◆ Description of the task: In the mailing list message about selecting from a data frame, which function is said to do the matching in the slightly cleaner and more transparent way? Please give only its name.

◆ Document text:
============================================================

[R] select from data frame

Bert Gunter bgunter.4567 at gmail.com
Sun Jul 16 00:05:25 CEST 2017


...
and here is a slightly cleaner and more transparent way of doing the
same thing (setdiff() does the matching)

> with(df, setdiff(ID,ID[samples %in% c("B","C") ]))
[1] 3

-- Bert



Bert Gunter

"The trouble with having an open mind is that people keep coming along
and sticking things into it."
-- Opus (aka Berkeley Breathed in his "Bloom County" comic strip )


On Sat, Jul 15, 2017 at 9:23 AM, Bert Gunter <bgunter.4567 at gmail.com> wrote:
> If I understand correctly, no looping (ave(), for()) or type casting
> (as.character()) is needed -- indexing and matching suffice:
>
>> with(df, ID[!ID %in% unique(ID[samples %in% c("B","C") ])])
> [1] 3 3
>
>
>
> Cheers,
>
> Bert
>
>
> Bert Gunter
>
> "The trouble with having an open mind is that people keep coming along
> and sticking things into it."

============================================================

◆ Dataset excerpts:
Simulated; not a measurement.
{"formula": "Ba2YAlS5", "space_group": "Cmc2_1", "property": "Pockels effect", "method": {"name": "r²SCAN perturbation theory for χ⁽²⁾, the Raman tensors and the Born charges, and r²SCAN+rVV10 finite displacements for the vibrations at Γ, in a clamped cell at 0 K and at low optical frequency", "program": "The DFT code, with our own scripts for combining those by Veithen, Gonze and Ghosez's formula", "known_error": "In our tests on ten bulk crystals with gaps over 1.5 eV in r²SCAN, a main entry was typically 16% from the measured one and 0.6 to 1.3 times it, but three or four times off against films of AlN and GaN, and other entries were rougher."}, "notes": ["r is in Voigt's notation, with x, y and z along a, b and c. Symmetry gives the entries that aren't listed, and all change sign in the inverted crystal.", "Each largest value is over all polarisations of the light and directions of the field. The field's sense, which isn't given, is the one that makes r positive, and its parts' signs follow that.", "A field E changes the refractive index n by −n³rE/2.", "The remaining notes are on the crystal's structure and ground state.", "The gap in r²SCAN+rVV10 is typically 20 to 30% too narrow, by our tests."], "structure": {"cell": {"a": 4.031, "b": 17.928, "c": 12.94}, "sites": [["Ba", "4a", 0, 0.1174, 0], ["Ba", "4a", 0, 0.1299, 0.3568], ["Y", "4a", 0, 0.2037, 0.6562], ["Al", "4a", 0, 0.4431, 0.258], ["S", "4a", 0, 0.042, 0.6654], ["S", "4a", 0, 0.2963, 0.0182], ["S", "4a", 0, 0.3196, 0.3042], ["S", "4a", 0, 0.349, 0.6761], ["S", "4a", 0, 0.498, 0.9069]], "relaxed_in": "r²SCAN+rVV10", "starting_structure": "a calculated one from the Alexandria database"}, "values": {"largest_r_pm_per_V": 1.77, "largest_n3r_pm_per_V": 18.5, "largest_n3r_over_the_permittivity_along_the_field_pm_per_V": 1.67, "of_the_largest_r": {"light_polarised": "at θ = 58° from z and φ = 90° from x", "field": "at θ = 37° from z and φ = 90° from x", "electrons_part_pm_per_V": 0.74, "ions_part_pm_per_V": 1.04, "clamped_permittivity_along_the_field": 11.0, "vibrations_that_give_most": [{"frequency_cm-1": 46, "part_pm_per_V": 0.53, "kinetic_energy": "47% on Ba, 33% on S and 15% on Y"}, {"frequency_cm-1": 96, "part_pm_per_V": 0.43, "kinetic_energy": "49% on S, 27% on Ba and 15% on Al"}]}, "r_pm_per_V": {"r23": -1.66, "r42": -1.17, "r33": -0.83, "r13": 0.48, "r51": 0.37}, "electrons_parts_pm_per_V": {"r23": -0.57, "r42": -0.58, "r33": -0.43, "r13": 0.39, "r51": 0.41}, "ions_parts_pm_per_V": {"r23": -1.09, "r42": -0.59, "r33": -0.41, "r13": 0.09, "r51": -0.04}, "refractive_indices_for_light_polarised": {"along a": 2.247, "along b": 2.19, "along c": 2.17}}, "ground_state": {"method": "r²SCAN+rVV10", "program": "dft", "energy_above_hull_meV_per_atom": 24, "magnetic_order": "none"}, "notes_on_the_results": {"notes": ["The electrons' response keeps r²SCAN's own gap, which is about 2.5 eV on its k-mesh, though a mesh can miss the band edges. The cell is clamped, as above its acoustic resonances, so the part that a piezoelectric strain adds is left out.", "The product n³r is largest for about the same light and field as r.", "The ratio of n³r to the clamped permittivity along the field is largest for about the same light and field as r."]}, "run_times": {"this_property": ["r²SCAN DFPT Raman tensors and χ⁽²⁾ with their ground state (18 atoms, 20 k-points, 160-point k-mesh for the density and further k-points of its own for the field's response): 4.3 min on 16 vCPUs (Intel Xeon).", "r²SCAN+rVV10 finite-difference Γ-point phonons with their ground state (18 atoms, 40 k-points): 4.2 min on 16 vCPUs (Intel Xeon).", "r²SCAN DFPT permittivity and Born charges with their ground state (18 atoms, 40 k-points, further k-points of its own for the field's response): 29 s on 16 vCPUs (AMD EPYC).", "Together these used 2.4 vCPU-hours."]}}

============================================================

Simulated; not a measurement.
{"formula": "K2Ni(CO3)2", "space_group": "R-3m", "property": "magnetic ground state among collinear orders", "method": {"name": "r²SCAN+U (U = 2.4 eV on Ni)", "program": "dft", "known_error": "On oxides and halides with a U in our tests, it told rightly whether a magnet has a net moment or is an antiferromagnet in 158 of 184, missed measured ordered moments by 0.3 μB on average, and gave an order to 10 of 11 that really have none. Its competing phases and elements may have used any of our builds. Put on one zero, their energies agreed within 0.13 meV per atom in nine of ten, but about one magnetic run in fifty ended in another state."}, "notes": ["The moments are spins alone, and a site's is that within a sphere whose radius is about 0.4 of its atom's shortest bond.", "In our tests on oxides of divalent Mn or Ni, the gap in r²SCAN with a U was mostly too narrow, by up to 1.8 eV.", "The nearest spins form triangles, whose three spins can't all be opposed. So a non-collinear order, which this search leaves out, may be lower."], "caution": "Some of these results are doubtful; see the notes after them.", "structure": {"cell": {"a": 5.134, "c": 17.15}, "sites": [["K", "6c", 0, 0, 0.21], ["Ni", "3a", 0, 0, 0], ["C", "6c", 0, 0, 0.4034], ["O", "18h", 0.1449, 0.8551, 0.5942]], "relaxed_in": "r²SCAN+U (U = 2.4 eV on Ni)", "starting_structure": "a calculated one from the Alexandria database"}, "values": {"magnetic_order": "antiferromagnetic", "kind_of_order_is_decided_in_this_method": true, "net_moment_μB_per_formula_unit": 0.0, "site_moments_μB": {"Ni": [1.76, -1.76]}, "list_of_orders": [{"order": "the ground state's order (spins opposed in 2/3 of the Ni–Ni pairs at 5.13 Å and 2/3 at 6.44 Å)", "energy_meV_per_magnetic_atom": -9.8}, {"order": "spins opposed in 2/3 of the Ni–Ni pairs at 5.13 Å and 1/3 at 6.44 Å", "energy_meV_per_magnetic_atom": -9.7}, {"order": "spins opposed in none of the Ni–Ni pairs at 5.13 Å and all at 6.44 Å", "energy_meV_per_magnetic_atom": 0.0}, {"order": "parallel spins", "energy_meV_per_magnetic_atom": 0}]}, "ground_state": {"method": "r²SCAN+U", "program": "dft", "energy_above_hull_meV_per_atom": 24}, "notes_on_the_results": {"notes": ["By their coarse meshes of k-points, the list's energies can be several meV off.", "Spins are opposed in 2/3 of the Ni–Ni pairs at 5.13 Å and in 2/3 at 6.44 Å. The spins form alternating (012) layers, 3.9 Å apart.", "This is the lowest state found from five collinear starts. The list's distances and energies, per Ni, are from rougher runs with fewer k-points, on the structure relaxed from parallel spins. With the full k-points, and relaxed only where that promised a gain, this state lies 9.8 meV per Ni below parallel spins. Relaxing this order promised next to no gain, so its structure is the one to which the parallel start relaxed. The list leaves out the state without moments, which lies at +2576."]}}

============================================================

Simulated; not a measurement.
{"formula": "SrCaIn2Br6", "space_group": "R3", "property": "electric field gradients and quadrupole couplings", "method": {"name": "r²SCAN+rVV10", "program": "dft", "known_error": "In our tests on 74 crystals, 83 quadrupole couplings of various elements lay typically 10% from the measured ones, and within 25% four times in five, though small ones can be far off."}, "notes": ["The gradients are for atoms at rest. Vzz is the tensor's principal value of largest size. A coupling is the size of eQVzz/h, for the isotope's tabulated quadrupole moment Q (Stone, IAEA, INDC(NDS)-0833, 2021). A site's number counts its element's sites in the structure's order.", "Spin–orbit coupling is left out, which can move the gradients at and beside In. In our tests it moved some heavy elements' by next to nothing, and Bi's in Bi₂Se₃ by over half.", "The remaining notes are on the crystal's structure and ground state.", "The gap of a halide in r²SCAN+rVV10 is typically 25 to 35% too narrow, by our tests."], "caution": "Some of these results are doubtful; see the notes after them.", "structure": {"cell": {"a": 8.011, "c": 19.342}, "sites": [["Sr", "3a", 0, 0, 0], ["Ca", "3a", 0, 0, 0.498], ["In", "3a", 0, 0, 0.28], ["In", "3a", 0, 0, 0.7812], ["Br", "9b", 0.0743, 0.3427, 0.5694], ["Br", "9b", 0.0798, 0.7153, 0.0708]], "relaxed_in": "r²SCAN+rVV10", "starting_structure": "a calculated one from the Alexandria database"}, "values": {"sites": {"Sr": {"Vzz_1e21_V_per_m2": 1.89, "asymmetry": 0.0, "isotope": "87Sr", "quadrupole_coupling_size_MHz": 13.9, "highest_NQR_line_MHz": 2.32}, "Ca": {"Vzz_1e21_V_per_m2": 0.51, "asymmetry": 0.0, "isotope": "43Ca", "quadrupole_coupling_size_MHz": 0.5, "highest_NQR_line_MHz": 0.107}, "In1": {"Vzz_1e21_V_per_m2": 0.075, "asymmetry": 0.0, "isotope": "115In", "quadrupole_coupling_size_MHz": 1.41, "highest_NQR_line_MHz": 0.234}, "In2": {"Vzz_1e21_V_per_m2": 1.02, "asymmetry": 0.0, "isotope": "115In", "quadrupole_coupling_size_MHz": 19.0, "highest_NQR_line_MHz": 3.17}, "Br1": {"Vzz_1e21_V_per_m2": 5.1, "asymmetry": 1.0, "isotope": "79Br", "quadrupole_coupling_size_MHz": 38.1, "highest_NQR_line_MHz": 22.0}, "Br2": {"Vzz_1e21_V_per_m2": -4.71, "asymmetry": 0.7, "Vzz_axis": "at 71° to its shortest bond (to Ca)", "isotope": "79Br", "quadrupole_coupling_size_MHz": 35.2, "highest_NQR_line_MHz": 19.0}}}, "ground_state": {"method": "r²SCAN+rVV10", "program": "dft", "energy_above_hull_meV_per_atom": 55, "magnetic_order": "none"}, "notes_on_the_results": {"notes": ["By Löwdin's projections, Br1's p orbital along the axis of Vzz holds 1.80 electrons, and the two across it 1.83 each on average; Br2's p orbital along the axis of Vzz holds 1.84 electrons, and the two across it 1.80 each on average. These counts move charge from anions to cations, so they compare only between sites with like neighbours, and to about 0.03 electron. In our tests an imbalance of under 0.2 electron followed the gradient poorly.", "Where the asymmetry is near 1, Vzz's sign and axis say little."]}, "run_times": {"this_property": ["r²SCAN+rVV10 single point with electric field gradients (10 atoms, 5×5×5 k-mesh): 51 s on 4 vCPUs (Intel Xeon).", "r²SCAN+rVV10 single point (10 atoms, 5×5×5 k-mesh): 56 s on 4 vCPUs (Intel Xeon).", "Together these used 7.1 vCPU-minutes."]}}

============================================================

◆ Task solution: setdiff()